Dr. Funda Derin (Languages and Cultures of Asia) is teaching Sixth Semester Turkish and Azeri, a course that includes CIC CourseShare students participating from the University of Minnesota.

Honorary Fellow 
Dr. Heather S. Sonntag visited the University of Wyoming in February to give a guest lecture and public lecture. Her guest lecture focused on methods of using photography as primary source documents for historical analysis. The public lecture, titled  "Imag(in)ing Nomadic Horizons: Early Photographic Projects of the Steppe and Plains Peoples," explored an exhibition Sonntag was commissioned to curate for the U.S. Consulate in Almaty, Kazakhstan in 2013 on the early photography of traditionally nomadic peoples of the Kazakh Steppe and Great Plains.


Alumni
Dr. Gerald Mikkelson (Russian '59, MA Slavic '63, Russian Studies certificate and PhD minor '65,  PhD Slavic '71), after 48 years at Kansas University, will retire as Emeritus Professor on his birthday May 16, 2015. In fall 2014 he began a second teaching career at Osher Lifelong Learning Institute with "Origins of Russian Civilization: 872-1682" for 60 senior citizens. A sequel "Russian Civilization, II: Peter I to Pushkin" will follow in 2015 or 2016. His latest publication is "Стихотворения Юрия Живаго в английском переводе> in  Пастернаковске чтения: исследования и материалы (М.: Азбуковник, 2015). He is currently working on a conference paper/article "Образ лебедя и лебединые песни в русской поэзии" to be read in Moscow in April 2015 and published at the Russian Academy of Sciences Institute of World Literature (IRLI). 

Dan Singleton (MA '14) published an article "Why Nagorno-Karabakh Mediation Has Failed," which appears in the Winter 2014 edition of the FAOA Journal of International Affairs.
Events
Thursday, March 19, 2015
4 p.m., 206 Ingraham Hall
 
Dr. Catherine Schuler is an Associate Professor of Women's Studies at the University of Maryland, College Park.  She has published two books, Women in Russian Theatre: the Actress in the Silver Age (Routledge 1996), which won the Barnard Hewitt Award from the American Society for Theatre Research, and Theatre and Identity in Imperial Russia (University of Iowa Press, 2009). 
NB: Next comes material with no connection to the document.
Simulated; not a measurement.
{"formula": "Ca2SiSe4", "space_group": "Pnma", "property": "point defect", "of": {"defect": "Se on Si's site"}, "method": {"name": "DD-RSH-CAM supercell at one k-point, with the atoms held where r²SCAN+rVV10 left them after a search in PBEsol, and corrected for its size", "program": "VASP 6.6.1, with our DFT code for the band gap and the permittivities, and pydefect 0.10.1 for the correction"}, "notes": ["Charges from +2 to −2 were calculated, in a supercell of 56 atoms whose images lie 10.7 Å apart. There, at one mean-value k-point, away from Γ, VASP relaxed 21 defect structures with PBEsol, and then, with r²SCAN+rVV10, the best at each charge that the defect held. A relaxation stops, often at its first step in the second functional, once it is predicted to gain under 4 meV more in the first or 8 meV in the second, and that gain is counted. One that runs out of steps may have up to 50 meV left. The size correction (after Kumagai and Oba) uses a static permittivity of 7.8 to 8.6 by axis.", "Only the nearest neighbours are listed, so longer bonds may be left out.", "The remaining notes are on the crystal's structure and ground state.", "The gap in r²SCAN+rVV10 is typically 20 to 30% too narrow, by our tests."], "caution": "Some of these results are doubtful; see the notes after them.", "structure": {"cell": {"a": 14.038, "b": 8.527, "c": 6.521}, "sites": [["Ca", "4a", 0, 0, 0], ["Ca", "4c", 0.2275, 0.25, 0.4767], ["Si", "4c", 0.4074, 0.25, 0.9005], ["Se", "4c", 0.0586, 0.25, 0.7297], ["Se", "4c", 0.4085, 0.25, 0.2464], ["Se", "8d", 0.1702, 0.5399, 0.2606]], "relaxed_in": "r²SCAN+rVV10", "starting_structure": "a calculated one from the Materials Project"}, "values": {"host_band_gap_eV": 4.21, "stable_charges": [2, 0, -1, -2], "transition_levels": [{"charges": "+2/0", "above_valence_band_eV": 1.45, "below_conduction_band_eV": 2.76}, {"charges": "0/-1", "above_valence_band_eV": 2.52, "below_conduction_band_eV": 1.69}, {"charges": "-1/-2", "above_valence_band_eV": 2.63, "below_conduction_band_eV": 1.58}]}, "ground_state": {"method": "r²SCAN+rVV10", "program": "our DFT code", "energy_above_hull_meV_per_atom": 8, "magnetic_order": "none"}, "notes_on_the_results": {"notes": ["VASP then ran DD-RSH-CAM on five of the defect's structures and on the perfect cell, with the atoms held. Those are the states that were stable in r²SCAN or might become so, and the hybrid hasn't tested any other charge. The valence-band top is the perfect cell's highest level, moved by r²SCAN's step from its k-point to the true top, and the gap of 4.2 eV is DD-RSH-CAM's by our DFT code. DD-RSH-CAM's share of exact exchange falls from 100% at short range to 21% at long range, which is the inverse of the crystal's electronic permittivity, and is half way between at 0.4 Å.", "As the Fermi level rises through the gap, the defect's charge goes from +2 to 0, then −1, then −2. (+2/0) lies 1.45 eV above the valence-band top and 2.76 eV below the conduction-band bottom. It takes more than one electron at once (negative U), and there the charge +1 lies 0.14 eV higher. (0/−1) lies 2.52 eV above the valence-band top and 1.69 eV below the conduction-band bottom. (−1/−2) lies 2.63 eV above the valence-band top and 1.58 eV below the conduction-band bottom.", "Counting from the valence-band top, the study from r²SCAN+rVV10's energies, in HSE06's gap of 3.5 eV, has (+2/0) at 0.71 eV; (0/−1) at 2.03 eV; (−1/−2) at 2.19 eV. That puts (+2/0) 2.75 eV, (0/−1) 1.42 eV and (−1/−2) 1.26 eV below HSE06's conduction-band bottom.", "At a charge of +2, it has 3 Se at 2.33 to 2.40 Å, where Si had 4 Se at 2.26 to 2.29 Å (of which 1 Se is now 3.28 Å away), and one Se atom has moved 1.1 Å away from the defect's site, and two Se have formed a bond of 2.40 Å. At a charge of 0, it has 4 Se at 2.47 to 2.53 Å, where Si had 4 Se at 2.26 to 2.29 Å. At a charge of −1, with one unpaired electron and 91% of the atoms' spin on two Se, it has 3 Se at 2.51 to 2.55 Å, where Si had 4 Se at 2.26 to 2.29 Å (of which 1 Se is now 3.07 Å away), and lies 0.6 Å off the site. At a charge of −2, it has 3 Se at 2.54 to 2.57 Å, where Si had 4 Se at 2.26 to 2.29 Å (of which 1 Se is now 4.12 Å away), and lies 0.7 Å off the site, and one Se atom has moved 1.2 Å away from the defect's site.", "At a charge of +2, DD-RSH-CAM leaves a force of 0.8 eV/Å, net of any in the perfect cell, on an atom, so that state might gain up to some tenths of an eV by relaxing.", "The charge −1 is stable by only 0.05 eV, which is within this method's error, so it may not be stable at all.", "The remaining notes are on the crystal's structure and ground state.", "Learned potentials relaxed some other structures of this formula and put them higher, and DFT didn't calculate them, so one may still be lower."], "on_the_method": {"known_error": "This sort of defect wasn't checked systematically, but donors' levels deeper than 0.1 eV were 0.4 eV from measured ones on average, and anion vacancies' 0.2 eV."}}, "run_times": {"this_property": ["Our DFT code, r²SCAN DFPT permittivity and Born charges with their ground state (28 atoms, 24 k-points, further k-points of its own for the field's response): 1.9 min on 16 vCPUs (AMD EPYC).", "Our DFT code, RPA@r²SCAN dielectric matrix at one q-point with its ground state (28 atoms, 2 k-points, 3,257 empty bands, 100 eV screening cutoff): 8.8 min on 16 vCPUs (Intel Xeon).", "Our DFT code, DD-RSH-CAM single point (28 atoms, 18 k-points): 3.8 min on 32 vCPUs (Intel Xeon).", "Our DFT code, DD-RSH-CAM's screened stand-in single point with band energies (28 atoms, 18 k-points, bands at 3 k-points): 12 min on 32 vCPUs (Intel Xeon).", "Our DFT code, r²SCAN single point (28 atoms, 12 k-points): 21 s on 4 vCPUs (AMD EPYC).", "Our DFT code, r²SCAN single point (28 atoms, 48 k-points): 18 s on 16 vCPUs (AMD EPYC).", "Our DFT code, r²SCAN single point with band energies, 3 runs (28 atoms, 12 k-points): from 12 s (bands at 12 k-points) to 42 s (bands at 80 k-points) on 16 vCPUs (AMD EPYC), summing to 78 s.", "Our DFT code, HSE06 single point with band energies (28 atoms, 18 k-points, bands at 3 k-points): 4.7 min on 32 vCPUs (AMD EPYC).", "Our DFT code, r²SCAN single point with band energies (28 atoms, 30 k-points, bands at 4 k-points): 15 s on 16 vCPUs (AMD EPYC).", "Our DFT code, r²SCAN DFPT Γ-point phonons, permittivity and Born charges with their ground state (28 atoms, 24 k-points, further k-points of its own for the field's response): 3.1 min on 16 vCPUs (AMD EPYC).", "pydefect, finite-size charge corrections, 23 runs: 2 to 4 s each on 4 vCPUs (AMD EPYC), summing to 68 s.", "Its runs, timed or not, include those on the perfect crystal, and the semilocal search for the defect's structures."]}}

Dr. Schuler’s  presentation considers the whole of Sochi 2014—the city and the Games—as a Wagnerian gesamtkunstwerk, or total work of art.  From the Sochi Bid Book through material renovation of Greater Sochi to the spectacular Opening and Closing Ceremonies, this enormous, myth-making enterprise aimed to immerse spectators in sensuous visual and aural experience in order to persuade them of the Russian resurrection. 
 
Mason's talk
Thursday, March 26, 2015
4 p.m., 206 Ingraham Hall
 
Jessica Mason is completing her Ph.D. in the Department of Anthropology at the University of Wisconsin-Madison, where she has also lectured in the Department of Gender and Women's Studies. She has a M.A. from the University of Wisconsin-Madison and B.A. from DePauw University. Her interests include gender and LGBTQ studies, social movements, and whatever might be indicated by the term "post-socialism." 

Drawing on ethnographic research conducted with young radical left, feminist, and LGBT activists in Moscow, this presentation explores how marginalized activists negotiated this inhospitable landscape through a combination of schismogenic conflicts and solidarity-building coalition work.